[arin-ppml] ARIN-prop-157 Section 8.3 Simplification
Benson Schliesser
bensons at queuefull.net
Thu Sep 22 23:44:11 EDT 2011
On Sep 22, 2011, at 10:01 PM, Tom Vest wrote:
>>> For now I'll assume that the relevance of ASNs to the other four of the six issues identified in the ISOC paper ("Identifying abusers," "Spam," "Authentication and security," and "Lawful intercept/forensics") is somewhat clearer; please let me know if you disagree.
>>
>> I'm struck that all of these issues are effectively dealt with by using Whois. This is true for IP prefixes as well as ASNs. So I'm not sure I understand how you're applying these beyond their original context of address sharing. It's certainly not clear to me why they're reasons to prohibit updating Whois records to reflect ASN transfers. Can you explain further?
> ...
> Briefly, you are both right in observing that using Whois is precisely how we solve this problem this today, and utterly wrong in assuming that Whois participation levels (e.g., share of population participating * [completeness/richness of individual records * accuracy of records * timeliness of registry record updates] as motivated solely by the uncoordinated (i.e., "policy-free") profit-seeking behavior of anonymous "sovereign" resource holders would actually remain high enough for that solution to remain viable.

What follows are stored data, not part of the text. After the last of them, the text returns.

Relaxed point defects in Mg2OSe (Pmmn)

Each is one defect in a periodic cell, named by the atoms that it adds and removes. Nearby atoms may have rearranged, and its site needn't be the most stable one. Unless it was free, the lattice is the bulk crystal's, which may come from another functional.

Mg in place of one Se atom (Mg33O16Se15, charge -3, atomic moments summing to 0.4 μB), loosely relaxed in r2SCAN:
64
Lattice="-7.3672 0 8.0924 -7.3672 0 -8.0924 -7.3672 -8.0936 0" pbc="T T T"
Se -11.952 -5.08 -6.79
Se -8.29 -0.984 -6.783
Mg -13.813 -7.063 -6.704
Mg -10.121 -3.03 -6.732
O -13.812 -7.07 -4.719
O -10.123 -3.031 -4.678
Mg -10.096 -5.05 -4.494
Mg -10.149 -1.01 -4.496
Mg -13.813 -5.121 -4.09
Mg -6.446 -0.935 -4.131
Mg -11.931 -3.017 -3.729
Mg -8.317 -3.042 -3.719
Mg -15.694 -7.074 -3.62
Mg -11.931 -7.074 -3.62
O -15.778 -4.992 -3.502
O -11.847 -4.992 -3.503
O -8.397 -1.061 -3.499
O -4.494 -1.061 -3.5
O -8.283 -5.062 -3.446
O -11.971 -1.001 -3.445
Mg -13.812 -7.059 -1.353
Mg -8.302 -5.073 -1.387
Mg -15.554 -5.007 -1.426
Mg -12.071 -5.008 -1.426
Se -10.128 -3.03 -1.351
Mg -11.954 -0.987 -1.386
Mg -8.17 -1.039 -1.419
Mg -4.721 -1.037 -1.42
Se -17.53 -7.076 -1.329
Se -10.094 -7.076 -1.329
Se -6.443 -3.188 -1.336
Se -13.811 -2.864 -1.316
Mg -17.459 -7.081 1.344
Mg -13.813 -7.096 1.337
Mg -10.166 -7.081 1.344
Se -8.306 -5.082 1.304
Se -11.968 -0.984 1.309
Se -15.68 -4.968 1.409
Se -11.945 -4.967 1.408
Mg -6.446 -3.132 1.426
Mg -10.135 -3.03 1.361
Mg -13.813 -2.941 1.422
Se -8.321 -1.107 1.424
Se -4.57 -1.109 1.423
O -17.462 -7.077 3.406
O -13.813 -7.084 3.414
O -10.163 -7.077 3.406
O -10.134 -3.031 3.415
O -6.445 -3.076 3.477
O -13.813 -2.989 3.472
Mg -13.813 -5.041 3.65
Mg -10.161 -5.05 3.598
Mg -10.108 -1.01 3.597
Mg -6.445 -1.025 3.664
Mg -15.649 -7.079 4.42
Mg -11.976 -7.079 4.42
Mg -11.941 -3.042 4.372
Mg -8.327 -3.017 4.365
O -11.975 -5.062 4.645
O -8.287 -1.001 4.648
Se -13.813 -7.075 6.719
Mg -11.956 -5.075 6.705
Se -10.136 -3.031 6.741
Mg -8.304 -0.988 6.707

This is a valid concern. We already see different levels of Whois accuracy - between legacy and non-legacy records, for instance. But I fail to see how section 8.3 transfers (i.e. of ASNs) make this worse. Conversely, if people are motivated to perform transfers outside of ARIN, this would have a negative impact on Whois accuracy. Section 8.3 would seem to diminish such motivations.